Education advocates are calling for urgent legislation of boarding standards amid fresh child mistreatment claims at an outback Queensland hostel.
First Nations children who boarded at the Alice River Student Hostel in Barcaldine have told the ABC they were abused and assaulted, poorly fed, left in the care of other children, and forced to work for free in the operator's tourist business.
Another guardian said her 12-year-old granddaughter was "kicked out" of the hostel and told to sleep on the side of the road.
The facility is one of 280 boarding providers around the country that receive a share of more than $170 million in federal subsidies through ABSTUDY to support Indigenous children studying away from home.
There is no mandated qualification for workers at boarding facilities and no providers are required to meet legislated minimum standards in terms of quality of care they provide children.
Boarding Training Australia chief executive Steve Florisson, a former director of Indigenous Education and Boarding Australia, said there was a lot at stake.
"You've got a lot of vulnerable young people in boarding and some of these organisations completely fly under the radar," Dr Florisson said.
"They don't seek support, they don't seek training and we just don't really know they exist."
Dr Florisson said a national boarding standard was developed in 2015 but acted as a guide and was not enforced.
He said without legislated standards providers would continue to run with little oversight.
"That standard also only has a one-line mention of First Nations students," he said.
"What we have is a standard that applies to [hundreds] of boarding providers that is unmanned and dated."
'They failed in their duty of care'
Deanne Major sent her 12-year-old granddaughter to the Alice River Student Hostel in 2022 to attend high school in Barcaldine because there was no high school in her hometown of Boulia.
The East Arrernte woman signed forms to allow government funding to be directed to the hostel to pay for her granddaughter's food and accommodation expenses.
The ABC understands the hostel receives about $800,000 per year in government payments.
"It was the biggest mistake of my life," Ms Major said.
Ms Major said three days after she dropped her granddaughter at the hostel, she received a frantic call late at night from the 12-year-old, saying she and a friend had been kicked out.
"She was stressed and crying, saying the girls had had a fight and the [hostel] had kicked them out," Ms Major said.
"[The hostel] threw their things on the lawn and told them to get out.
"She was left by the side of the road and told to sleep at the bus stop overnight."
The operator of the Alice River Student Hostel did not respond to questions.
Ms Major said she called police but claimed officers didn't take her concerns seriously.
In a statement, a Queensland Police spokesperson said officers attended the hostel in March 2022 and spoke to those involved but no formal complaint was made.
"The QPS investigate all reported allegations and complaints of criminal offences," the spokesperson said.
Ms Major said the hostel never contacted her about her granddaugther's sudden expulsion.
"I'm disgusted, I'm hurt and angry," Ms Major said.
"I sent my kid down there to get an education thinking she was getting looked after.
"But they failed in their duty of care."
"It was racism.
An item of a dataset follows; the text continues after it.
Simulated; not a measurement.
{"formula": "ZnMnSeS", "space_group": "R3m", "property": "effective masses", "method": {"name": "r²SCAN without spin–orbit coupling or phonons, as the bare bands' conductivity masses, averaged over each edge's carriers at 300 K", "program": "The DFT code and BoltzTraP2 26.3.1", "known_error": "We have no test on magnets, whose masses depend strongly on the functional."}, "notes": ["A carrier's mass is the harmonic mean over directions.", "The distance to the next band is the least at one k-point, among the states within 0.1 eV of the edge.", "The masses are averaged over magnetic domains.", "The moments are held in their order, which a real crystal may have lost at 300 K. Another order, even of nearly the same energy, can halve or double a heavy mass.", "The remaining notes are on the crystal's structure and ground state.", "A non-collinear magnetic order, of which none was calculated, may be lower.", "r²SCAN can choose the wrong magnetic order, or give one to a crystal that really has none."], "caution": "The crystal's structure or ground state is in some doubt; see the notes after the results.", "values": {"electron_mass_mₑ": 1.1, "electron_masses_by_direction_mₑ": {"in the ab plane": 0.95, "along c": 1.4}, "electron_density_of_states_mass_mₑ": 0.9, "effective_density_of_conduction_states_at_300_K_per_cm3": 2.1e+19, "distance_to_the_next_conduction_band_of_its_spin_eV": 0.16, "hole_mass_mₑ": 0.89, "hole_masses_by_direction_mₑ": {"in the ab plane": 0.62, "along c": 5.4}, "hole_density_of_states_mass_mₑ": 1.8, "effective_density_of_valence_states_at_300_K_per_cm3": 6e+19, "distance_to_the_next_valence_band_of_its_spin_eV": 0.14}, "structure": {"cell": {"a": 3.969, "c": 19.498}, "sites": [["Zn", "3a", 0, 0, 0], ["Mn", "3a", 0, 0, 0.4921], ["Se", "3a", 0, 0, 0.6227], ["S", "3a", 0, 0, 0.12]], "relaxed_in": "r²SCAN", "starting_structure": "a calculated one from the Alexandria database"}, "ground_state": {"method": "r²SCAN", "program": "dft", "energy_above_hull_meV_per_atom": 18, "magnetic_order": "antiferromagnetic"}, "notes_on_the_results": {"notes": ["The magnetic cell is twice as large as the crystal's primitive cell. That folds the bands, so the next band can be the same one, brought from another wavevector.", "The remaining notes are on the crystal's structure and ground state.", "In its magnetic order, a distortion strains the crystal by up to 0.4%, which is averaged out in the structure that is given.", "Without a U, the gap in r²SCAN of a compound with moments on an open d shell can be several times too narrow."]}, "run_times": {"this_property": ["r²SCAN single point with band energies, 5 runs (8 atoms, 256 k-points, spin-polarised): from 14 s (bands at 91 k-points) to 44 s (bands at 320 k-points) on 16 vCPUs (AMD EPYC), summing to 2.6 min.", "BoltzTraP2, band interpolation and Boltzmann transport (8 atoms, 12 bands, 608 irreducible k-points): 10 s on 4 vCPUs (AMD EPYC).", "Together these used 42 vCPU-minutes."]}}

Two little black girls out in the street, who cares about them?"
In a previous statement to the ABC, the hostel operator said they did not want to give any allegations credit by responding to them.
In the statement they also said their students had "self-fulfilled prophesied lives that were usually filled with violence, crime, substance abuse, sexual abuse, premature morbidity and mortality, unemployment, imprisonment and extreme poverty".
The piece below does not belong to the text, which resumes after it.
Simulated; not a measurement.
{"formula": "NiZrTeO6", "space_group": "P-31c", "property": "refractive index and optical absorption", "method": {"name": "r²SCAN+U by independent particles, moved to HSE06's gap, without excitons, local fields, phonons or spin–orbit coupling", "program": "dft", "known_error": "We have no test on magnets, and in our tests on 54 other crystals with direct gaps over 1.2 eV, it missed the refractive index measured below the gap by 3% on average."}, "notes": ["In a magnet one shift for all transitions is crude, and those within an ion's own shell, which colour many such crystals, are missing. If p, d or f levels of Te form a band edge, spin–orbit coupling mixes them, which can brighten a weak or forbidden transition, though not one that parity forbids, and can shrink the spread between polarisations.", "The onsets share the error of HSE06's gap. In our tests on 44 magnetic insulators of 3d metals, HSE06 missed the measured gap, mostly an edge of absorption, by 0.7 eV on average, and was usually too wide.", "The remaining notes are on the crystal's structure and ground state.", "In our tests on oxides of divalent Mn or Ni, the gap in r²SCAN with a U was mostly too narrow, by up to 1.8 eV.", "r²SCAN+U can choose the wrong magnetic order, or give one to a crystal that really has none."], "values": {"refractive_index_at_long_wavelengths": 2.01, "electronic_permittivity": 4.05, "refractive_index_at_589_nm": 2.05, "refractive_index_at_589_nm_by_polarisation": {"across c": 2.1, "along c": 1.96}, "birefringence_at_long_wavelengths": 0.133, "birefringence_at_589_nm": 0.14, "abbe_number": 34, "onset_of_direct_absorption_at_1_per_μm_eV": 4.62, "onset_above_band_gap_eV": 0.32, "onset_of_direct_absorption_at_10_per_μm_eV": 5.15, "direct_absorption_at_589_nm_per_μm": 0, "efficiency_of_an_ideal_solar_cell_0.5_μm_thick_by_direct_absorption_percent": 0.0}, "structure": {"cell": {"a": 5.272, "c": 8.773}, "sites": [["Ni", "2b", 0, 0, 0], ["Zr", "2c", "1/3", "2/3", 0.25], ["Te", "2d", "2/3", "1/3", 0.25], ["O", "12i", 0.0247, 0.36, 0.6303]], "relaxed_in": "r²SCAN+U (U = 2.4 eV on Ni)", "starting_structure": "a calculated one from the Alexandria database"}, "ground_state": {"method": "r²SCAN+U", "program": "dft", "energy_above_hull_meV_per_atom": 141, "magnetic_order": "antiferromagnetic"}, "notes_on_the_results": {"notes": ["Every transition is moved up by 1.12 eV, which makes the least direct gap 4.52 eV, as in HSE06. The band gap in HSE06 is 4.31 eV, and without phonons nothing is absorbed between the two.", "The transition across r²SCAN+U's least direct gap, at Γ, is weak: its Kane energy 2|p|²/m is 0.79 eV, as a mean over polarisations (0.00 across c and 2.4 along c). The first transition at that point whose mean Kane energy is 1 eV or more lies 0.92 eV higher.", "Some polarisation reaches 1 per μm at 4.53 eV, and at 4.72 eV all of them do, a spread of 0.18 eV. By axis, it is first reached at 4.72 eV across c and 4.53 eV along c.", "Up to 12 eV, the mean ε₂, smoothed by 0.1 eV, has peaks of 3.2 at 5.9 eV, 3.8 at 7.1 eV and 5.9 at 10.6 eV."]}, "run_times": {"this_property": ["HSE06 single point with band energies (18 atoms, 24 k-points, bands at 2 k-points, spin-polarised): 43 s on 16 vCPUs (AMD EPYC).", "r²SCAN+U single point with independent-particle optics (18 atoms, 245 k-points, 151 bands, k·p interpolation between the k-points, spin-polarised): 59 s on 16 vCPUs (AMD EPYC).", "r²SCAN+U single point with independent-particle optics (18 atoms, 245 k-points, 1 k-point for the optics, 48 empty bands, spin-polarised): 33 s on 16 vCPUs (AMD EPYC).", "Together these used 36 vCPU-minutes."]}}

The statement said families were "primarily grateful for the respite that our hostel provides their children from the risks, temptations and predators back home".
The ABC has chosen not to identify Ms Major's 12-year-old granddaughter due to her age, but the girl told the ABC the incident was "traumatising".
"Since being in Barcaldine I just don't feel safe around other adults. I don't want to go to boarding school anymore or be far away from home," she said.
Ms Major's granddaughter now attends school in Mount Isa.
"If there was a couple of white kids there, something would have been done about [the Alice River Student Hostel]," Ms Major said.
'They were starving'
Lindy Punch said she sent her daughter Dana to the Alice River Student Hostel in 2016 and was not notified when Dana was suddenly expelled just two weeks later.
"I didn't know where she was," she said.
Ms Punch said she tried to contact the hostel operator numerous times to get answers but never heard back.
She said she signed forms to allow about $2,500 worth of ABSTUDY funding to go to the hostel.
"[Dana] lived on two-minute noodles and kangaroo meat," Ms Punch said.
"They had to cut the kangaroo meat up themselves ... they had no money for anything else."
She said children used to ring up parents asking for money because they were starving.
"I'm disappointed that this was allowed to happen," she said.
Queensland Education Minister Grace Grace has previously said allegations relating to the Alice River Hostel were "very concerning" and that she had asked the department to take further steps to support the students.
In a statement, federal Social Services Minister Amanda Rishworth said the government was undertaking a review to "identify systemic reform options to better support First Nations boarding students from rural and remote areas".
Calls for Indigenous-led solutions
Indigenous Education and Boarding Australia (IEBA) wrote to the federal government last month demanding legislated standards be implemented.
The peak body initially raised concerns in a 2016 parliamentary committee relating to the administration of ABSTUDY and educational outcomes of First Nations children.
Their calls were not acted upon.
Dr Florisson said the government had put the issue in the "too hard basket".
He said cases such as the Alice River Student Hostel highlighted how urgent the matter was.
"This matter is really so critical, it can't be ignored," he said.
Dr Florisson said a specific mandated standard should be made for Indigenous boarding students in consultation with First Nations leaders.
"It should take into account cultural safety, cultural care, making places culturally welcoming and enables young people to complete their secondary education," he said.
"It's so important to get this right for young people because we know there are a group of kids who do not engage with school again if their boarding experience has been unsatisfactory or they got homesick.
"We have mandated standards in aged care and childcare — why not boarding?"